- What the task asks:
Scan the data below for lines holding the word "PBEsol", and copy each line found.

#### Source data ####

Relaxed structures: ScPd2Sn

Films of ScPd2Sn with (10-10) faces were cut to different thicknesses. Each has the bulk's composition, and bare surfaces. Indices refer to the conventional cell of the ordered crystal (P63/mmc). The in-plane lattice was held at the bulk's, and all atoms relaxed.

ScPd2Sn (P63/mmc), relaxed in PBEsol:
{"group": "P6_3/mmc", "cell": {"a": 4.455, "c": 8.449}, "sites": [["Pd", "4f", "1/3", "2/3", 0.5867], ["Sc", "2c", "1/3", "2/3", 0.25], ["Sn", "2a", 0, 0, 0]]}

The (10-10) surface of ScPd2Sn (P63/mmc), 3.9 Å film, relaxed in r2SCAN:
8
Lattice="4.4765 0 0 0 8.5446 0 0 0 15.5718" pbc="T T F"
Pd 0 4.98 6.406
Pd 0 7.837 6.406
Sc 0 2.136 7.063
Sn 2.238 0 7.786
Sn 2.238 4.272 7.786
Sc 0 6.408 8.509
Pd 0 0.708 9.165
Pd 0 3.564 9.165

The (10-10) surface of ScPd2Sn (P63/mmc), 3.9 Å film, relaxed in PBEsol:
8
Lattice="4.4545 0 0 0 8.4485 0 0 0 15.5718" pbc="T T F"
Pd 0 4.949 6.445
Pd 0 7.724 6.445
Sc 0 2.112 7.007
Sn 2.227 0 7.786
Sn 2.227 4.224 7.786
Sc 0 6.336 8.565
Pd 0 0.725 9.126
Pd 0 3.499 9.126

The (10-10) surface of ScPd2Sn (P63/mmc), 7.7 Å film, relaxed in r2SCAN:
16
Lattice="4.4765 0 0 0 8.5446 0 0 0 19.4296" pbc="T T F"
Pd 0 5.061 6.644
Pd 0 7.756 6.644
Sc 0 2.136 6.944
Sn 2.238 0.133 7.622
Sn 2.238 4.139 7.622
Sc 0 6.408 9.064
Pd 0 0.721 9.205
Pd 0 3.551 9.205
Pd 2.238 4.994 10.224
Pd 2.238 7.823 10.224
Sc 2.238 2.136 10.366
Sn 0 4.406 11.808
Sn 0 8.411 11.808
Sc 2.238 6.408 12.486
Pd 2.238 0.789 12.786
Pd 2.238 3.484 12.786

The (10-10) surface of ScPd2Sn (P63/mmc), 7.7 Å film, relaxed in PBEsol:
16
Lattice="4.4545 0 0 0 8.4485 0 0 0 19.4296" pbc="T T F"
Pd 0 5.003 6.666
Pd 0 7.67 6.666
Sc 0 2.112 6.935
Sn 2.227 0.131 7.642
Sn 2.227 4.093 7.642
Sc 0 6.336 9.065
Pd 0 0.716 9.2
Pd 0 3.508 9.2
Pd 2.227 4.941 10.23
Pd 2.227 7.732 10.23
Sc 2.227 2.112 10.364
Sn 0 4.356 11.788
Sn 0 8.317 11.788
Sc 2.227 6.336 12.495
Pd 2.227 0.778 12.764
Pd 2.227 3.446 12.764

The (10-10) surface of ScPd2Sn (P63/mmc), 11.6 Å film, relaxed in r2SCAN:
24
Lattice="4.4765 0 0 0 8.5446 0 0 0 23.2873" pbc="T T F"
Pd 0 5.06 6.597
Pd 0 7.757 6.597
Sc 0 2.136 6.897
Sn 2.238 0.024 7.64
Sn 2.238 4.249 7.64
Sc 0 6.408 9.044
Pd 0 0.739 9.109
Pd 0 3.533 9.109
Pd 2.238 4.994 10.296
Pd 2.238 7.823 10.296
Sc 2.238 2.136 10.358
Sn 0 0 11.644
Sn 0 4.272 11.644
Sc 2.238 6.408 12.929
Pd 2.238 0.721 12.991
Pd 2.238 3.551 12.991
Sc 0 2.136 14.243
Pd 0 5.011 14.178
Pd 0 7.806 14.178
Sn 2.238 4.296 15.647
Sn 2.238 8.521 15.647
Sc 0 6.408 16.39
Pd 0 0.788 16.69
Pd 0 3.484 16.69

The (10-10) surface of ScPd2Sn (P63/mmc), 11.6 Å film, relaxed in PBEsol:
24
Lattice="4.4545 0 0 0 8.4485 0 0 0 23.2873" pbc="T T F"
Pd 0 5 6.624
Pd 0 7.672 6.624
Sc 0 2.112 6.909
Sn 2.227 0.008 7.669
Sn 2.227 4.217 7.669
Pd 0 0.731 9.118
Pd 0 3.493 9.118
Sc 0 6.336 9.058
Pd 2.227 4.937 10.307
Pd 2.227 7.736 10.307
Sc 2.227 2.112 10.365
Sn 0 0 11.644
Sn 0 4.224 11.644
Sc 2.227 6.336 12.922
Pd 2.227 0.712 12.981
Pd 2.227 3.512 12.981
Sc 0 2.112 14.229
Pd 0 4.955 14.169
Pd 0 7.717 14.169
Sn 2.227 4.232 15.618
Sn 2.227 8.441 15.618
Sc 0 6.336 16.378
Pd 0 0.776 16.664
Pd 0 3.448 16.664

####

- Answer space:
ScPd2Sn (P63/mmc), relaxed in PBEsol:
The (10-10) surface of ScPd2Sn (P63/mmc), 3.9 Å film, relaxed in PBEsol:
The (10-10) surface of ScPd2Sn (P63/mmc), 7.7 Å film, relaxed in PBEsol:
The (10-10) surface of ScPd2Sn (P63/mmc), 11.6 Å film, relaxed in PBEsol:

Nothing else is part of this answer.